The committee also worked closely with national Jewish groups such as the American Jewish Committee and United Jewish Welfare Fund to fight the Nazi threat, and to coordinate Jewish civic defense activities nationwide. It provided information on right wing activities to the FBI, military and naval intelligence, and state and federal government prosecutors. The evidence they gathered and reports they wrote were used in trials involving naturalization proceedings, sedition and espionage.

In 1938, Joseph Roos, a newspaperman and screenwriter who had served as a volunteer informant, joined the Community Relations Committee's staff. He set up a master file system for the committee’s records, and edited the CRC's News Letter, which provided "intelligence" news reports and analysis of propaganda to committee, government officials, teachers, churchmen, influential journalists, and radio commentators across the United States. Radio broadcaster Walter Winchell and newspaper columnist Drew Pearson obtained many of their sensational "scoops" about American extremist groups from the News Letter.
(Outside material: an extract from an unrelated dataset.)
DFT results

According to PET-OMat-S (machine-learned potential), hexagonal Hf4C2SbP (space group P-6m2) has a ΔHf of -1.0 eV per atom. At the r2SCAN meta-GGA level, cubic SrBa2SO6 (space group Fm-3m) (at p = 4.5 GPa) (remark: without LO-TO splitting) shows a top zone-centre optical mode of 776 cm^-1. At the r2SCAN meta-GGA level, rhombohedral CrZr2N (space group R-3m) shows a mean atomic volume of 17 A^3/atom. At the revTPSS level, TiPdCuAu (space group I-4m2) (remark: doubtful: it includes the strain energy of another functional's geometry) shows a ΔHf of -0.4 eV per atom. At the AM05 level, rhombohedral Mo2VHf2 (space group R-3m) (+3.6% axial strain in the [11-20] direction) shows a N(E) within ~0.2 eV of EF of 1.114 states/eV per atom. According to HSE06 hybrid DFT, NiCu2Si (space group I4/mmm) has a stiffness matrix element C44 of 76.39 GPa. According to HISS, trigonal ordered Sn0.5Ge0.5 (space group P3m1) has a mean atomic volume of 28 A^3/atom. At the optPBE-vdW level, RbSnInCl6 (space group P312) shows a mean atomic volume of 33 A^3/atom. According to r2SCAN meta-GGA, tetragonal Co4Mo (space group I4/m) has a N(E) within ~0.2 eV of EF of 0.793 states/eV per atom, a spin polarisation near the Fermi level of -74.81 % and a largest local magnetic moment (spin contribution) of 1.578 μ_B. According to HSE06 hybrid DFT, InGa2N2As (space group Imm2) has a mean atomic volume of 16 A^3/atom. According to AK13, CsRb2TlCl4 (space group P2/m) (remark: doubtful) has an electron band mass of 1.89 m₀. According to DFT-LDA, LiLuPtSn (space group F-43m) has a ΔHf of -1.0 eV per atom.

Under the News Research Service, Roos also directed the CRC's Radio Project and produced news releases and newspaper columns. The last issue of this noteworthy publication went to press on December 7, 1941.

With the United States' entry into World War II, the Committee's intelligence gathering activities and investigative journalism were superseded by new activities with patriotic organizations, veterans groups, inter-faith religious organizations, and local schools and colleges to combat rising bigotry and discrimination. In 1941 the committee changed its name to the Community Relations Committee (CRC) of the Jewish Federation Council of Greater Los Angeles.

At war's end, the CRC again reorganized itself in an attempt to better serve the larger Los Angeles community. Some of the most important issues the CRC addressed in the post-World War II period included resettlement of refugees from Eastern Europe on the West Coast, de-nazification in Germany, immigration legislation, religion in public schools, communism, civil liberties, discrimination in housing, fair employment practices, inter-racial relations, stereotyping in the motion picture industry and religious tolerance. The CRC also kept in close contact with the motion picture and television industries in an attempt to limit the cast stereotyping of Jews and other ethnic groups.